# Problem statement
Please copy, exactly as they appear below, the lines from the one containing "Task: estimate the ωB97M-V//ωB97X-D3(BJ)" through the one containing "A: The fault".

# Task input
>>>>>

Computed values

| Compound | Symmetry | Case | Theory | Result |
|---|---|---|---|---|
| tetragonal In₂PBi(110) | I-42d | 6.7 Å film | GW (G0W0 from r2SCAN) | calculated band gap 0.99 eV |
| monoclinic ordered In₀.₅Ga₀.₅S(010) | P2₁/m | 5.5 Å film | r2SCAN+rVV10 | ionization energy 5.25 eV |
| monoclinic ZnN₆ | C2 | gold replacing zinc, 25% Au | LDA | calculated widest gap near the Fermi level 2.366 eV; calculated gap between filled and empty levels 0.034 eV |
| tetragonal Mg₃Ag₁₂Al | P4/mmm | neutral aluminum antisite on the magnesium site (site 2 of 2), 32-atom cell | r²SCAN | mean outward shift of the defect site's first shell of neighbours -0.028 Å; largest shift of a host atom 0.079 Å |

Simulation summary

- GaBAs₂ (P3m1), Zn replacing Ga, 1 in 9: PBEsol+U calculated energy of the lowest unoccupied state relative to the highest occupied state 0.000 eV
- Ru₂WNbO₈ (Pmmm), neutral missing Ru atom (site 1 of 2), 36-atom cell, from the pure elements: GGA-PBEsol energy of formation 0.46 eV
- VZnO₃ (P1̄): PET-OMat-S (machine-learned potential) bulk modulus B 67 GPa
- Co₇LiMn₄Si₄ (Amm2), middle pair: HSE D(E) averaged from about 0.4 eV below to about 0.4 eV above E_F 0.204 states/eV per atom, spin polarisation of the electronic states near the Fermi level 38.13 %, net spin magnetization integrated over the cell 43.98 μB, largest atomic spin magnetic moment 3.700 μB
- MnAgCuSiS₄ (I4̄): SevenNet-0 (machine-learned potential) speed of sound (shear waves, polycrystal) 2.032 km/s, Debye temperature from elastic constants 251.6 K
- Sn₂Sc₆O (P3̄m1), (0001) surface, 20.4 Å film: GGA-PBEsol D(E) averaged from about 0.2 eV below to about 0.2 eV above E_F 1.248 states/eV per atom
- Hf₆C₅O (C2/m): HSE D(E) averaged from about 0.4 eV below to about 0.4 eV above E_F 0.159 states/eV per atom
- Sn₂NaKCl₆ (R3), neutral missing Cl atom (site 2 of 2), 40-atom cell, from the pure elements: HSE (remark: doubtful: it includes the strain energy of another functional's geometry) energy of formation 3.25 eV
- BiRuAs (P2₁/c), (001) surface, 9.0 Å film: HSE vacuum work function 4.57 eV
- Hg5Se3Te2 (Imm2): GGA-PBEsol formation enthalpy -0.18 eV per atom
- InCaBr₃ (Cmcm): HSE atomic volume 33.8 Å³/atom
- Ge₂Bi₂S₂Te₃ (R3m), neutral missing Te atom (next to 3 Ge), 36-atom cell: r2SCAN+rVV10 average outward movement of the atoms coordinating the defect site 0.071 Å, maximum change in position of a host atom 0.509 Å
- Ga₂Mg₂Ca₂Sr (R3̄m), (112̄0) surface, 12.1 Å film: GGA-PBEsol vacuum work function 3.40 eV
- Nb₃Ta₂HfN₆ (P6̄m2), neutral Hf on the Ta site, 48-atom cell, from the pure elements: AM05 (remark: doubtful: it includes the strain energy of another functional's geometry) energy of formation -1.08 eV
- InGaAl₆As₆BiSb (Cm): HSE calculated energy band gap 0.61 eV
- Y₄N₂Te₃ (C2/m), (010) surface, 4.0 Å film: AM05 ionisation energy 5.32 eV
- RhYMg (Pnma), Ag replacing Mg, 1 in 8: MACE-MPA-0 (machine-learned potential) substitution energy 0.29 eV
- V₂Ta₃C₅ (R3̄m), neutral missing C atom (next to 6 V), 40-atom cell, from the pure elements: r²SCAN energy of formation -0.29 eV
- Al2PSb (I-42d), (110) surface, 4.1 Å film: HSE12 calculated energy band gap 2.73 eV
- Cu₁₀NiCo₅ (Amm2): r²SCAN mass per unit volume 9.049 g/cm3, nearest-neighbor distance averaged over all atoms 2.435 Å, a-axis lattice constant 4.935 Å, lattice parameter b 7.467 Å, cell parameter along the c axis 9.848 Å, average nearest-neighbor distance around Ni (CN = 12) 2.522 Å
- ordered Mg₀.₈Zn₀.₂Se (R3m): HSE calculated energy band gap 3.01 eV
- Tl₂YNaCl₆ (R3̄): r2SCAN-L calculated largest spacing between adjacent energy levels near the Fermi level 4.484 eV, calculated energy of the lowest unoccupied state relative to the highest occupied state 4.484 eV
- GaNbHf₂, (110) surface slab, about 7 Å thick, with Al for the outermost Ga: GGA-PBEsol D(E) averaged from about 0.2 eV below to about 0.2 eV above E_F 1.060 states/eV per atom
- Sn4S7Te (Pm), neutral Sn-on-S antisite (site 4 of 7), 24-atom cell, from the pure elements: optB86b-vdW (remark: doubtful: it includes the strain energy of another functional's geometry) energy of formation 1.24 eV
First-principles data

hexagonal Hf5ZnSb3 in P6_3/mcm, no. 193, structure optimized with r2SCAN | LAK + Boltzmann transport with a constant mean free path (remark: not checked against measurements) | orbital contribution to the transverse MR ratio (3-axis avg., B·λ = 100 T·nm): 4.6 % | orbital contribution to the transverse MR ratio (3-axis avg., B·λ = 1000 T·nm): 67 % | longitudinal Lorentz-force magnetoresistance Δρ/ρ_0 (three-axis mean, B × mean free path = 100 T nm): 2.5 % | longitudinal Lorentz-force magnetoresistance Δρ/ρ_0 (three-axis mean, B × mean free path = 1000 T nm): 29 %
zincblende BP, Cu at an interstitial site (Cu_{i}) | HSE06 (remark: a lower state may be missing; this method missed its lab check) | q_max (stable charge states): 1 e | lowest value of q among the stable charge states: 0.00 e
polar orthorhombic (Pca21) Hf0.5Zr0.5O2 with Ti on 18.8% of the cation sites, stress-free, one quasi-random Hf13Zr13Ti6O64 cell, lowest unconstrained path found for polarization reversal in 32 formula units | PBEsol (remark: not checked against measurements) | polarization switching barrier: 25.2 meV per formula unit
a-InGaZnO4 model prepared by cooling at 3 K/ps, O atom (bonded to 2 In and 1 Zn; 3.92 Å from the defect) at an O vacancy holding one H (charge -1; as H on metal; the missing O was bonded to 2 In and 1 Zn; nearest metals Zn at 1.4 Å, Ga at 1.5 Å, In at 2.4 Å, Zn at 2.9 Å and Zn at 3.5 Å) | r2SCAN (remark: such values missed their lab check; a learned potential made the glass; metals trap two of the electrons, and in HSE06 such forms are almost never as stable as charge +1) | ¹⁷O C_Q: 4.58 MHz | electric-field-gradient (EFG) asymmetry η: 0.28
transition state of the gas-phase oxidative addition Rh(acac)(CO) + CH3CH2I → Rh(C2H5)(acac)I(CO), singlet path; acac: acetylacetonate | ωB97X-D3(BJ) | length of the breaking C–I bond: 2.39 angstrom | Mayer bond order (MBO) of the C–I bond being broken: 0.67 | forming Rh–C bond length: 2.44 angstrom | Mayer bond order (MBO) of the Rh–C bond being formed: 0.36 | forming Rh–I bond length: 2.59 angstrom | Mayer bond order (MBO) of the Rh–I bond being formed: 0.72
Si, Zn at an interstitial site (Zn_{i}), charge +1, spin 1/2, about Td symmetry, nucleus: Zn with 10 Si at 2.47 to 2.77 Å, part of the defect and with the most spin | r²SCAN on HSE06 geometries (remark: probably depends on the cell's size) | zinc-67 nuclear quadrupole coupling constant (NQCC): 0.00 MHz | local spin population from Voronoi analysis: 0.182 electrons
a shorted capacitor of polar (Pca21) Hf0.5Zr0.5O2 (111) between Ru(0001) electrodes, 6 cation planes thick, ordered alloy, hcp Ru strained to fit the film, abrupt single-domain model, polarization counted from cubic fluorite, polarized from bottom to top, with one added H atom just above cation plane 1 from the bottom (by its place in the cubic fluorite), one per 45 Å², neutral cell | LDA on r²SCAN+rVV10 geometries (remark: not checked against measurements) | formation energy of the added H (relative to H2 at 0 K, uncorrected): 0.25 eV
Ti(N(CH3)2)2(NH2)Cp adsorbed on N/Ti-terminated TiN(100) | RPBE//rev-vdW-DF2 (remark: the same calculation in rev-vdW-DF2 missed its lab check; some starts fell apart, so it may be short-lived) | E_form using solid Ti and CH4, NH3 and H2 gases as references: 10.07 eV
NiSi2, B step (close-packed, with a triangular microfacet) on the (111) surface, fluorite structure, unreconstructed, terrace ending in a whole Si-Ni-Si layer, one layer high, from the vicinal (221) surface with terraces 11.0 Å wide, third lowest-energy edge termination in PBEsol at midway chemical potentials, whose least coordinated atom is Si with 4 neighbours, with 1 more Si atom per period than the crystal and its terraces would have | PBEsol (remark: such dipoles came out smaller than the few measured ones) | step dipole per period along the edge (positive values lower the work function): -0.343 D
non-crystalline SiO2 with 4.1 surface OH groups per square nanometer, reaction O-H* + HfCpCl3 → O-Hf(C5H5)Cl2* + HCl (HfCpCl3 = trichloro(cyclopentadienyl)hafnium) at a full inhibitor layer of (dimethylamino)trimethylsilane (bound by SiMe3(NMe2) + H* → SiC3H9* + C2H7N; 2.8 per nm²), 1.45 nm² supercell, gas pressure 10 Pa | transition-state theory on optB88-vdW//r²SCAN+rVV10 (remark: not checked against measurements; one patch of a glass that a learned potential made; the slab has a lower form; with estimated vibrations) | log10 of the site-normalized net reaction rate in s⁻¹ at 150 °C, with competing channels neglected: -18.7 | log10 of the site-normalized net reaction rate in s⁻¹ at 250 °C, with competing channels neglected: -15.6 | log10 of the site-normalized net reaction rate in s⁻¹ at 350 °C, with competing channels neglected: -13.5
alpha′-Ag3In in Pm-3m, r2SCAN structure | HSE06 | ballistic conductance per unit area across the (001) plane: 0.783 ×10¹⁵ S/m² | ballistic conductance per unit area across the (110) plane: 0.839 ×10¹⁵ S/m² | ballistic conductance per unit area across the (111) plane: 0.826 ×10¹⁵ S/m²
reaction CH2C(C)C(CH2)CH2* + O* → CH2C(C)C(CH)CH2* + OH* on the Ru(10-15) surface | harmonic transition-state theory on optB88-vdW//rev-vdW-DF2 (remark: the same calculation in rev-vdW-DF2 missed its lab check on barriers) | base-10 logarithm of the per-site forward rate constant in s⁻¹ at 200 °C and unit coverages: -5.0 | base-10 logarithm of the per-site forward rate constant in s⁻¹ at 300 °C and unit coverages: -1.9 | base-10 logarithm of the per-site forward rate constant in s⁻¹ at 400 °C and unit coverages: 0.3 | lg(k_rev/s⁻¹) at 300 °C, site-normalised, unit coverages: -0.6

Q: What does ωB97M-V//ωB97X-D3(BJ) give for gaseous In(allyl)Me (name: (allyl)(methyl)indium) (remark: not checked against measurements)?
A: The vertical ionization energy is 6.75 eV, the ionization energy (adiabatic) is 5.89 eV and the vertical EA is 1.12 eV.

Task: estimate the ωB97M-V//ωB97X-D3(BJ) result for the gas-phase dissociation AcOEt⁺ → OEt⁺ (rearranged) + CH3CO (parent molecule: ethyl acetate) (remark: not checked against measurements).
Answer: dissociation energy (T = 0 K) 0.56 eV

Q: What does LDA give for tetragonal (P42/nmc) ZrO2 with Zn on 6.25% of the cation sites and compensating vacancies on 3.12% of the O sites (stress-free, one quasi-random Zr30Zn2O62 cell) (remark: not checked against measurements)?
A: The orientationally averaged ε_∞ is 5.47.

Q: What does PBEsol ΔSCF on r2SCAN+rVV10 geometries give for an S atom (bonded to H and C, and to Hf of the surface; donating an H bond to O) of intact adsorbed MeSH on hydroxylated monoclinic HfO2(-111), with 2.3 terminal OH and 2.3 bridging OH per nm² (coverage 0.76 per nm²) (remark: not checked against measurements)?
A: The core-level S 2p3/2 binding-energy shift (relative to S bonded to H and C in gaseous MeSH) is -1.12 eV.

Q: What does HSE06 ΔSCF on r2SCAN+rVV10 geometries give for a Hf atom (in C6H17HfN2Se; bonded to 2 N and Se, and to 2 O of the surface) of the adsorbed product of the step O-Hf(NEtMe)3* + H2Se → O-Hf(NEtMe)2(SeH)* + HNEtMe (earlier: Hf(NEtMe)4 binds at O-H and loses NEtMe as HNEtMe) on low-cristobalite SiO₂ (101) facet terminated by single silanols at 4.9/nm² (at a coverage of 0.61/nm²) (remark: its lab check passed, but had no case like this; its calibration, in a metal, may not carry over; the product may have lower forms; less sure for a transition metal in a compound)?
A: The Hf 4f7/2 XPS binding energy referred to the vacuum level of the surface before adsorption and calibrated to a single measured peak is 21.02 eV.

Q: What does HSE06 on r2SCAN geometries give for the CTB on (111) in BAs (F4̄3m, No. 216) (rotation-type twin, free-carrier density 10×10²⁰ e⁻/cm³) (remark: not checked against measurements; the cell has little or no gap)?
A: The fault energy per unit area is 29.8 mJ/m².

Task: estimate the rev-vdW-DF2 result for MoO2Cl2 adsorbed on Si-terminated tetragonal MoSi2(112) precovered with 16.9 Si per nm² (1.24 nm² cell) (remark: this method missed its lab check on clean surfaces; the surface itself rearranges; the layer rearranges into a lower form than its reference; an adsorbed state may be short-lived; the layer has a lower arrangement that the search missed).
Answer: ΔΔE_ads vs. clean surface (positive = weaker binding) 0.67 eV

Q: What does a collision-limit estimate on PBE0-D3(BJ) give for the gas-phase reaction TiCl3(OSiH3) → TiCl2(OSiH3) + Cl (remark: not checked against measurements)?
A: The maximum possible log10 k∞ at 200 °C, k∞ in s⁻¹ is -24.1, the maximum possible log10 k∞ at 300 °C, k∞ in s⁻¹ is -16.7 and the maximum possible log10 k∞ at 400 °C, k∞ in s⁻¹ is -11.6.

DFT results

Compound  Space group  Case  Theory  Result
YScV2O8  I-4  -  r2SCAN+D3(BJ)  volume 11.0 Å3/atom
La2CdCuSi2  P-6m2  -  vdW-DF-cx  theoretical bandgap energy 0.00 eV
HfZrCSi  Pmn2_1  -  DFT (PBEsol)  K0 73 GPa
MgAs2O6  C2/m  -  HSE06 hybrid DFT  K0 53 GPa
B2NP  R3m  +1.5% biaxial strain in (0001), no Poisson relaxation  HISS  theoretical bandgap energy 1.68 eV
SiGe  P-3m1  -  r2SCAN meta-GGA  speed of sound (longitudinal, polycrystalline) 6.551 km s⁻¹; vt (polycrystal) 4.005 km s⁻¹; ΘD (elastic) 474.7 K
Ga5AlPN5  P3m1  -  r2SCAN meta-GGA  density 5.293 g/cm^3; mean nearest-neighbour distance 1.969 Å; cell length a 3.266 Å; cell length c 16.19 Å; average of the 4 shortest interatomic distances from the N site 1.969 Å
LaMgAsO  P4/nmm  -  DD-RSH-CAM  theoretical direct band gap 2.132 eV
Calculated properties

[r²SCAN] intermetallic MnCrGa [Fmm2, no. 42]: cell volume per atom = 12 Å³ per atom
[SevenNet-l3i5 (machine-learned potential)] CsPbInBr6 [P312]: cell volume per atom = 45 Å³ per atom
[r²SCAN] RbNdS2 [R-3m]: cell volume per atom = 29 Å³ per atom [measured: volume 29.06 Å³/atom (293 K, diffraction)]
[GGA-PBEsol] intermetallic NiFe [P2/m, no. 10]: cell volume per atom = 11 Å³ per atom [measured: NiFe (P4/mmm): volume 11.49 Å³/atom (diffraction)]
[r²SCAN] intermetallic ScNiAl4 [P2_1/m, no. 11]: cell volume per atom = 16 Å³ per atom
[PET-OMat-S (machine-learned potential)] CsH2I [Pmmn, no. 59]: cell volume per atom = 33 Å³ per atom
[PET-MAD-S 1.6 (machine-learned potential)] intermetallic HfZr2Ru3 [P-3m1, no. 164]: cell volume per atom = 17 Å³ per atom
[GGA-PBEsol] Sn2Ge3Se4Te [Cm, no. 8]: cell volume per atom = 25 Å³ per atom
[GFN1-xTB (tight binding)] TaW3Se8 [Pmm2]: cell volume per atom = 19 Å³ per atom
[SevenNet-l3i5 (machine-learned potential)] CaPtP (calcium platinum phosphide) [P-6m2, no. 187]: cell volume per atom = 20 Å³ per atom
[r²SCAN] intermetallic La3Cu2Sn2 [Immm, no. 71]: cell volume per atom = 28 Å³ per atom
[GGA-PBEsol] intermetallic PtAuAg2 [R-3m, no. 166]: cell volume per atom = 16 Å³ per atom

DFT results

At the r²SCAN+rVV10 level, Cs2TeSe2 (space group Pmmn) shows a magnetic moment per atom of 0.0 μB per atom.

According to DFT (r2SCAN), orthorhombic AsGa3S3 (space group Pmn21) has a magnetic moment per atom of 0.0 μB per atom.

<<<<<

# Answer for this exercise
Task: estimate the ωB97M-V//ωB97X-D3(BJ) result for the gas-phase dissociation AcOEt⁺ → OEt⁺ (rearranged) + CH3CO (parent molecule: ethyl acetate) (remark: not checked against measurements).
Answer: dissociation energy (T = 0 K) 0.56 eV

Q: What does LDA give for tetragonal (P42/nmc) ZrO2 with Zn on 6.25% of the cation sites and compensating vacancies on 3.12% of the O sites (stress-free, one quasi-random Zr30Zn2O62 cell) (remark: not checked against measurements)?
A: The orientationally averaged ε_∞ is 5.47.

Q: What does PBEsol ΔSCF on r2SCAN+rVV10 geometries give for an S atom (bonded to H and C, and to Hf of the surface; donating an H bond to O) of intact adsorbed MeSH on hydroxylated monoclinic HfO2(-111), with 2.3 terminal OH and 2.3 bridging OH per nm² (coverage 0.76 per nm²) (remark: not checked against measurements)?
A: The core-level S 2p3/2 binding-energy shift (relative to S bonded to H and C in gaseous MeSH) is -1.12 eV.

Q: What does HSE06 ΔSCF on r2SCAN+rVV10 geometries give for a Hf atom (in C6H17HfN2Se; bonded to 2 N and Se, and to 2 O of the surface) of the adsorbed product of the step O-Hf(NEtMe)3* + H2Se → O-Hf(NEtMe)2(SeH)* + HNEtMe (earlier: Hf(NEtMe)4 binds at O-H and loses NEtMe as HNEtMe) on low-cristobalite SiO₂ (101) facet terminated by single silanols at 4.9/nm² (at a coverage of 0.61/nm²) (remark: its lab check passed, but had no case like this; its calibration, in a metal, may not carry over; the product may have lower forms; less sure for a transition metal in a compound)?
A: The Hf 4f7/2 XPS binding energy referred to the vacuum level of the surface before adsorption and calibrated to a single measured peak is 21.02 eV.

Q: What does HSE06 on r2SCAN geometries give for the CTB on (111) in BAs (F4̄3m, No. 216) (rotation-type twin, free-carrier density 10×10²⁰ e⁻/cm³) (remark: not checked against measurements; the cell has little or no gap)?
A: The fault energy per unit area is 29.8 mJ/m².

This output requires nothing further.